Intratec TEC-9/TEC-D C9/AB- 10
Probably among the most infamous guns in America, the TEC-9 was originally developed by the Swedish company Interdynamic AB as the MP-9, in a quest to build a simple and inexpensive submachine gun. Since Sweden, a wealthy, industrialized country where law enforcement carries much fancier weapons than most others, is a poor market for a cheap SMG, they established an American subsidiary called Intratec to sell semi-auto versions of the gun in the lucrative American civilian market. Gun enthusiasts paid it little attention, as it was inaccurate, unreliable and too big to be carried comfortably. However, the gun had several things going in its favor, namely its low price, its 32-round magazine capacity, its menacing appearance (it was originally designed as a submachine gun, after all) and, most importantly, its open-bolt design, which made it (relatively) easy to convert back to full-auto with only a few modifications. All of these factors made it very popular among criminals and spree killers in The Eighties and The Nineties, earning it a reputation as the "gangsta gun" — something that was eventually noticed by the ATF. Dylan Klebold infamously used one during the Columbine Massacre. Intratec was forced to redesign the gun thrice to comply with gun control laws; the first redesign, into the TEC-9, converted the weapon to a closed-bolt system so that it couldn't be converted to full-auto; the second, the TEC-DC9note was simply to get around the TEC-9 being banned by name in California; and and third, the AB-10note , was done to comply with the Assault Weapons Ban. As California's gun laws and the Assault Weapons Ban largely targeted cosmic features deemed "scary-looking", such as barrel shrouds, the TEC-DC9 and AB-10 are functionally unchanged from the original TEC-9.
- The TEC-9 is available as a weapon in Grand Theft Auto: Vice City, San Andreas, and Liberty City Stories.
- Name-dropped in a long, long list of Gangsta Rap songs, which helped contribute to its reputation.
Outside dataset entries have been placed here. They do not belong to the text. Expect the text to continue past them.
Relaxed structures: F-43m ZnTe(110) on I-42d CuAlSe2(101)

4 cells of ZnTe(110) on 3 of CuAlSe2(101), with [1-11] along [1-3-1]; the film is strained by +1.4% and −2.8% in the plane and +0.1% along its normal. The learned potential PET-MAD placed the film on the substrate, for up to three pairs of terminations. DFT then relaxed up to 6 Å on each side of the interface, with the rest of the substrate held and the rest of the film rigid, and the same atoms of each slab alone.

The strained slab of F-43m ZnTe(110) alone (36 Te and 36 Zn atoms), relaxed in r2SCAN+rVV10:
72
Lattice="8.3629 6.1718 0 -8.3629 6.1718 0 0 0 30.72" pbc="T T F"
Te -6.103 5.255 6.555
Te -1.923 5.255 6.557
Te 2.259 5.255 6.556
Te 6.442 5.256 6.556
Zn 0.168 0.347 7.309
Zn -4.014 6.518 7.309
Zn 0.167 6.518 7.31
Zn 4.349 6.518 7.31
Zn -1.917 3.924 8.819
Zn 2.264 3.925 8.819
Zn -1.918 10.097 8.818
Zn 2.264 10.097 8.818
Te 0.173 2.339 8.937
Te -4.009 8.511 8.937
Te 0.172 8.511 8.937
Te 4.355 8.511 8.937
Te -6.096 5.398 11.034
Te -1.916 5.398 11.035
Te 2.264 5.398 11.035
Te 6.447 5.399 11.035
Zn 0.176 0.806 11.083
Zn -4.006 6.978 11.082
Zn 0.175 6.978 11.083
Zn 4.356 6.978 11.083
Te 0.174 2.334 13.205
Zn -1.916 3.907 13.205
Zn 2.265 3.907 13.205
Te -4.007 8.506 13.205
Te 0.174 8.506 13.205
Te 4.356 8.506 13.205
Zn -1.916 10.079 13.205
Zn 2.265 10.079 13.205
Zn 0.174 0.821 15.359
Te -6.098 5.42 15.359
Te -1.916 5.42 15.359
Te 2.265 5.42 15.359
Te 6.447 5.42 15.359
Zn -4.007 6.993 15.359
Zn 0.174 6.993 15.359
Zn 4.356 6.993 15.359
Te 0.174 2.334 17.513
Zn -1.916 3.907 17.513
Zn 2.265 3.907 17.513
Te -4.007 8.506 17.513
Te 0.174 8.506 17.513
Te 4.356 8.506 17.513
Zn -1.916 10.079 17.513
Zn 2.265 10.079 17.513
Zn 0.175 0.804 19.634
Zn -4.006 6.976 19.634
Zn 0.175 6.976 19.634
Zn 4.357 6.976 19.634
Te -6.098 5.395 19.688
Te -1.916 5.395 19.688
Te 2.265 5.395 19.688
Te 6.447 5.395 19.688
Te 0.173 2.336 21.784
Te -4.008 8.508 21.784
Te 0.173 8.508 21.784
Te 4.355 8.508 21.784
Zn -1.917 3.921 21.902
Zn 2.264 3.921 21.902
Zn -1.917 10.093 21.902
Zn 2.264 10.093 21.902
Zn 0.168 0.34 23.41
Zn -4.014 6.512 23.41
Zn 0.168 6.512 23.41
Zn 4.349 6.512 23.41
Te -6.104 5.25 24.165
Te -1.922 5.25 24.165
Te 2.259 5.25 24.165
Te 6.441 5.25 24.165

The interface (30 Al, 30 Cu, 60 Se, 36 Te and 36 Zn atoms), relaxed in r2SCAN+rVV10:
192
Lattice="8.3629 6.1718 0 -8.3629 6.1718 0 0 0 57.6" pbc="T T F"
Se -1.771 1.655 7.266
Se -4.559 7.827 7.266
Se 1.016 7.827 7.266
Cu -0.116 0.36 8.051
Cu -2.904 6.532 8.051
Cu 2.671 6.532 8.051
Cu -0.342 2.908 8.603
Cu -3.129 9.079 8.603
Cu 2.446 9.079 8.603
Se -6.841 5.214 8.891
Se -1.266 5.214 8.891
Se 4.31 5.214 8.891
Al -5.476 7.189 9.344
Al 0.099 7.189 9.344
Al 5.674 7.189 9.344
Se 1.459 2.843 10.105
Se -1.329 9.015 10.105
Se 4.247 9.015 10.105
Al -2.781 4.758 10.697
Al 2.794 4.758 10.697
Al 0.006 10.93 10.697
Se -4.184 6.59 11.315
Se 1.391 6.591 11.315
Se 6.966 6.59 11.315
Cu 0 2.277 11.933
Cu -2.788 8.448 11.933
Cu 2.787 8.448 11.933
Se -1.405 4.128 12.562
Se 4.17 4.128 12.562
Se 1.382 10.3 12.562
Cu -5.575 5.986 13.184
Cu 0 5.986 13.184
Cu 5.575 5.986 13.184
Se 1.394 1.677 13.816
Se -1.394 7.849 13.816
Se 4.181 7.849 13.816
Al -2.788 3.53 14.427
Al 2.788 3.53 14.427
Al 0 9.701 14.427
Se -4.17 5.387 15.049
Se 1.405 5.387 15.049
Se 6.98 5.387 15.049
Al 0 1.073 15.671
Al -2.788 7.245 15.671
Al 2.788 7.245 15.671
Se -1.394 2.926 16.282
Se -4.181 9.098 16.282
Se 1.394 9.098 16.282
Cu -5.575 4.789 16.915
Cu 0 4.789 16.915
Cu 5.575 4.789 16.915
Se -6.981 6.646 17.536
Se -1.405 6.646 17.536
Se 4.17 6.646 17.536
Cu -2.788 2.333 18.158
Cu 2.788 2.333 18.158
Cu 0 8.504 18.158
Se -4.181 4.195 18.79
Se 1.394 4.195 18.79
Se -1.394 10.367 18.79
Al -2.788 6.048 19.402
Al 2.788 6.048 19.402
Al 0 12.22 19.402
Se -1.382 1.734 20.023
Se -4.17 7.906 20.023
Se 1.405 7.906 20.023
Al 0 3.592 20.645
Al -2.788 9.763 20.645
Al 2.788 9.763 20.645
Se -6.969 5.444 21.257
Se -1.394 5.444 21.257
Se 4.181 5.444 21.257
Cu -5.575 7.307 21.889
Cu 0 7.307 21.889
Cu 5.575 7.307 21.889
Se 1.382 2.993 22.51
Se -1.405 9.165 22.51
Se 4.17 9.165 22.51
Cu -2.788 4.851 23.132
Cu 2.788 4.851 23.132
Cu 0 11.023 23.132
Se -4.181 6.714 23.764
Se 1.394 6.714 23.764
Se 6.969 6.714 23.764
Al 0 2.394 24.376
Al -2.788 8.566 24.376
Al 2.788 8.566 24.376
Se -1.382 4.252 24.997
Se 4.193 4.252 24.997
Se 1.405 10.424 24.997
Al -5.575 6.11 25.619
Al 0 6.11 25.619
Al 5.575 6.11 25.619
Se -1.361 8 26.207
Se 4.178 7.967 26.239
Se 1.401 1.788 26.251
Cu -2.771 3.637 26.866
Cu 2.794 3.652 26.863
Cu 0.153 9.762 26.974
Se 7.016 5.457 27.423
Se 1.443 5.56 27.443
Se -4.229 5.465 27.478
Cu -2.923 7.417 27.919
Cu 0.022 1.125 28.126
Cu 2.783 7.442 28.15
Se -1.286 3.073 28.67
Se 4.178 3.127 28.765
Se 1.385 9.214 28.997
Al -0.019 5.04 29.248
Al 5.635 5.011 29.318
Al -5.51 4.919 29.431
Se -1.534 6.769 29.744
Se 4.298 6.85 29.93
Se -6.938 6.764 30.05
Al -2.653 2.507 30.527
Al 2.717 2.617 30.575
Al -0.405 8.663 30.611
Se -3.995 4.393 31.23
Se 1.246 4.4 31.163
Se -1.472 10.66 31.233
Zn -7.327 6.491 32.618
Te -1.173 1.787 32.764
Zn -3.023 6.097 32.781
Te 3.063 7.728 33.014
Te -5.018 7.837 32.97
Te -0.792 7.498 33.054
Zn 1.298 5.911 33.151
Zn 5.203 6.41 33.381
Te 1.082 10.981 34.816
Zn -0.849 9.226 35.036
Zn -1.104 3.104 35.092
Te -3.147 4.689 35.066
Zn 3.102 9.268 35.065
Zn 3.255 3.067 35.212
Te 5.361 4.578 35.163
Te 1.099 4.487 35.264
Zn -7.286 6.115 37.148
Te -1.004 1.549 37.219
Zn -3.034 6.154 37.235
Te -0.958 7.755 37.231
Te 3.185 7.765 37.242
Zn 1.119 6.178 37.273
Zn 5.268 6.17 37.261
Te -5.16 7.665 37.282
Zn -0.986 3.07 39.389
Zn 3.195 3.07 39.389
Te -3.077 4.643 39.389
Te 1.105 4.643 39.389
Te 5.286 4.643 39.389
Zn -0.986 9.242 39.389
Zn 3.195 9.242 39.389
Te 1.105 10.815 39.389
Te -0.986 1.557 41.543
Zn -7.258 6.156 41.543
Zn -3.077 6.156 41.543
Zn 1.105 6.156 41.543
Zn 5.286 6.156 41.543
Te -5.167 7.729 41.543
Te -0.986 7.729 41.543
Te 3.195 7.729 41.543
Zn -0.986 3.07 43.697
Zn 3.195 3.07 43.697
Te -3.077 4.643 43.697
Te 1.105 4.643 43.697
Te 5.286 4.643 43.697
Zn -0.986 9.242 43.697
Zn 3.195 9.242 43.697
Te 1.105 10.815 43.697
Zn -7.257 6.173 45.818
Zn -3.076 6.173 45.818
Zn 1.106 6.173 45.818
Zn 5.287 6.173 45.818
Te -0.986 1.582 45.872
Te -5.168 7.754 45.872
Te -0.986 7.754 45.872
Te 3.196 7.754 45.872
Te -3.078 4.641 47.968
Te 1.103 4.641 47.968
Te 5.285 4.641 47.968
Te 1.103 10.813 47.968
Zn -0.987 3.056 48.086
Zn 3.195 3.056 48.086
Zn -0.987 9.227 48.086
Zn 3.195 9.227 48.086
Zn -7.265 6.637 49.594
Zn -3.083 6.637 49.594
Zn 1.098 6.637 49.594
Zn 5.279 6.637 49.594
Te -0.992 1.728 50.349
Te -5.173 7.899 50.349
Te -0.992 7.899 50.349
Te 3.19 7.899 50.349

Relaxed structures from a DFT study of gaseous GaFCl; name: chlorofluorogallium

They can include metastable forms and fragments. An ion may have rearranged or come apart. Learned potentials proposed many of the starting structures.

The neutral form of GaFCl (1 Cl, 1 F and 1 Ga atoms, doublet), relaxed in ωB97X-D3(BJ):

Rapper Tech N9ne borrows his stage name from the gun.
- In one scene in Last Action Hero, a few bad guys armed with these are in the house; Slater enters from the ceiling and uses their own guns to kill them.
- The Law & Order episode "Mushrooms" features a TEC-9 as the murder weapon.
- In the climax of the heist film The Town, James "Jem" Coughlin uses a TEC-9 with two magazines jungle-taped together in a running shootout with FBI agent Adam Frawley and several Boston police officers.
- Jack Burton used one in Big Trouble in Little China. Not that it did him a lot of good.
- Available in the Blue Sun mod for 7.62 High Caliber as a rather poor early weapon, with low accuracy and relatively uncommon magazines outside of scavenging them from thugs.
- Ria wields a pair of TEC-9s during the final shootout scene of Crank: High Voltage.
- Lana Kane's firearm of choice in Archer. She wears dual full-auto TEC-9s in shoulder holsters.
- Appears, like many other guns, in PAYDAY 2, as the Blaster 9mm, in homage to its appearance in Hotline Miami.
- Saints Row 2 features it as the "T3K Urban", appearing as the cheapest and most commonly-used SMG.
- Counter-Strike: Global Offensive features a semi-auto version as the Terrorists' equivalent to the Five-seveN.
- Far Cry 4 features two versions of the weapon, the normal "A99" and the signature "Rebel", as options for a sidearm. The former can take two attachments (including a drum magazine to increase capacity; it's the only weapon in the game to switch magazine models with extended mags), while the latter is given a reflex sight and a drum mag by default.
- The Ballistic Weapons mod for Unreal Tournament 2004 features an AB-10, apparently converted to .40 S&W, with a Laser Sight and an optional suppressor, as the "XRS-10".
- The original KG-9 is an available (but very, very weak) weapon in Alien Shooter: Vengeance.